Document Type

Article

Publication Date

2004

Abstract

In 1857 Parliament finally succumbed to public and political pressure and passed a bill creating a domestic relations court: the Court for Divorce and Matrimonial Causes. This new court for the first time in common-law history, combined the following jurisdictions: the ecclesiastical court's jurisdiction over marital validity and separation; the Chancery court's jurisdiction over child custody and equitable estates; the common-law court's jurisdiction over property; and Parliament's jurisdiction over divorce and marital settlements. Wives were given the legal right to seek a divorce or judicial separation in a court of law, receive custody of the children of the marriage, and were allowed an order granting them independent property rights. Divorce could now be granted in a single civil court and the costs would be substantially less than a Parliamentary divorce. Such action gave wives almost the same rights as husbands before the new judge.

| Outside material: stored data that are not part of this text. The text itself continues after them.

DFT results

## trigonal Ga3As2Sb (space group P3m1, No. 156), C-for-As substitution (C_As) (site 2 of 2), dopant: C, 25%
r2SCAN results
unit-cell parameter a: 3.946 Å
length of lattice vector c: 10.09 Å
⟨dNN⟩ (dopant site, 4-fold coordination): 2.218 Å
volume change per atom: -8.455 %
Calculated properties

Q: What does DFT-PBEsol give for Au4Ag3 (I4/mmm)?
A: The formation energy per atom is -0.03 eV atom⁻¹.

Task: estimate the AM05 result for PdPt2Sb2 (R-3m).
Answer: formation energy per atom -0.29 eV atom⁻¹

Q: What does DFT (LDA) give for ordered InAl0.5Ga0.5NSb (Pm)?
A: The formation energy per atom is -0.16 eV atom⁻¹.

Q: What does PET-MAD-S 1.6 (machine-learned potential) give for SrPd2P4 (I4/mmm)?
A: The formation energy per atom is -0.69 eV atom⁻¹.

Q: What does DFT-HSE06 give for ZnIn2SnN4 (I-4) (remark: doubtful: it includes the strain energy of another functional's geometry)?
A: The formation energy per atom is 0.07 eV atom⁻¹.

Task: estimate the r2SCAN+rVV10 result for In2N (R-3m) (remark: doubtful: it includes the strain energy of another functional's geometry).
Answer: formation energy per atom 0.14 eV atom⁻¹

Q: What does r2SCAN+rVV10 give for CdFeSn (P4/nmm)?
A: The formation energy per atom is 0.21 eV atom⁻¹.

Task: estimate the SevenNet-0 (machine-learned potential) result for Sr3Ca3Co2CuAl3 (Cm).
Answer: formation energy per atom -0.13 eV atom⁻¹

Task: estimate the DFT-PBEsol result for Ge3Te (P4/mmm).
Answer: formation energy per atom 0.15 eV atom⁻¹

Q: What does r2SCAN+SOC give for Y2SeS2 (C2/c)?
A: The formation energy per atom is -2.35 eV atom⁻¹.

Q: What does DFT-PBEsol give for NaAgAsCl6 (C2)?
A: The formation energy per atom is -0.84 eV atom⁻¹.

Task: estimate the optB88-vdW result for CaLa2Ir (R-3m) (remark: doubtful: it includes the strain energy of another functional's geometry).
Answer: formation energy per atom -0.46 eV atom⁻¹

According to PBEsol, Li12Au4SO11 [Amm2, #38] (uniaxial ε_[010] = +1.5%, ε⊥ = 0) has a mean nearest-neighbor separation of 1.955 Å, a shortest bond length from Au to its first coordination sphere of 1.986 Å and a maximum first-shell bond length around gold of 2.242 Å.
At the PET-MAD-S 1.6 (machine-learned potential) level, YSc2In2N5 [Imm2, #44] (+1.6% (001) biaxial strain) shows a V/N of 13 Å³ per atom.
At the r2SCAN+rVV10 level, ordered CdS0.5Se0.25Te0.25 [P3m1, #156] shows a CBM effective mass of 0.11 m_e.
According to revTPSS, ordered Sc0.25In0.5Ga0.25N [Cm, #8] has a computed lowest direct band-gap energy E_dir of 0.792 eV.
At the LDA level, Cu3TaSe4 [P-43m] (on the lattice of Cu3TaS4) shows a CBM effective mass of 0.98 m_e.
According to AM05, RuZr2N3 [P-3m1, #164] (remark: doubtful: it includes the strain energy of another functional's geometry) has a formation energy of -1.1 eV/atom.
At the LDA level, Ru2IrAg [Pmm2] (+1% biaxial strain in the (001) plane) shows an electronic DOS in a window of about ±0.4 eV centered on the Fermi energy of 1.146 states/eV per atom.
At the PW91 level, Sn2PbSi2 [R3m, #160] (using the Sn2GeSi2 cell parameters) shows an electronic DOS in a window of about ±0.2 eV centered on the Fermi energy of 0.110 states/eV per atom.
Within HSE06 hybrid DFT, In on Cd's site next to In on Cd's site in zinc-blende CdTe (space group F-43m) is found to have a (+2/0) level relative to the valence band maximum of 1.48 eV and a (+2/0) level's depth below the conduction band minimum of 0.04 eV. Within r2SCAN with HSE06 band edges, H in an interstitial position (H_i) in Sr2YTaO6 (space group P2_1/c) is found to have a (+1/-1) level relative to the valence band maximum of 4.17 eV and a (+1/-1) level's depth below the conduction band minimum of 1.30 eV. Within PBE0, Hf on Ga's site next to interstitial O in β-Ga2O3 (space group C2/m) is found to have a (+2/+1) level relative to the valence band maximum of 1.28 eV and a (+1/-1) level relative to the valence band maximum of 2.83 eV. A B-on-Al antisite (B_Al) in huntite-type HoAl3(BO3)4 was studied in HSE06 hybrid DFT (remark: 4f levels left out), where its (0/-2) level relative to the valence band maximum equals 5.94 eV and its (0/-2) level's depth below the conduction band minimum equals 1.59 eV.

This article combines empirical data from the first decade of the 1858 divorce court with a theoretical critique of the reform of family law all in the context of the historical reform movement. It explores the different kinds of arguments that existed for reform of the law of divorce, child custody, and married women's property. These nineteenth-century critiques framed the reform debate of the 1850s and established the parameters within which civil divorce would occur. The article turns to empirical data from the records of the court's first nine years to explore the extent to which the legal reform answered these stated needs of progressive reformers or frustrated the desires of female petitioners. The data reveal some limited improvement as well as great continuity in women's subordination within the family. With the evidence of the court's performance, the article then challenges the historical claims that the shift from coverture to family law benefited women. In discussing the liberalization narrative that posits family law as good for women, the article examines the reform debate and the reform itself as establishing a narrative of law's innocence in the subordination of women. Professor Wright concludes by suggesting possible implications of the narrative of law's innocence in contemporary family law and the lives of men and women today.

Comments

Winner of the 2005 Donald Sutherland Award for the most important article in English legal history from the American Society for Legal History.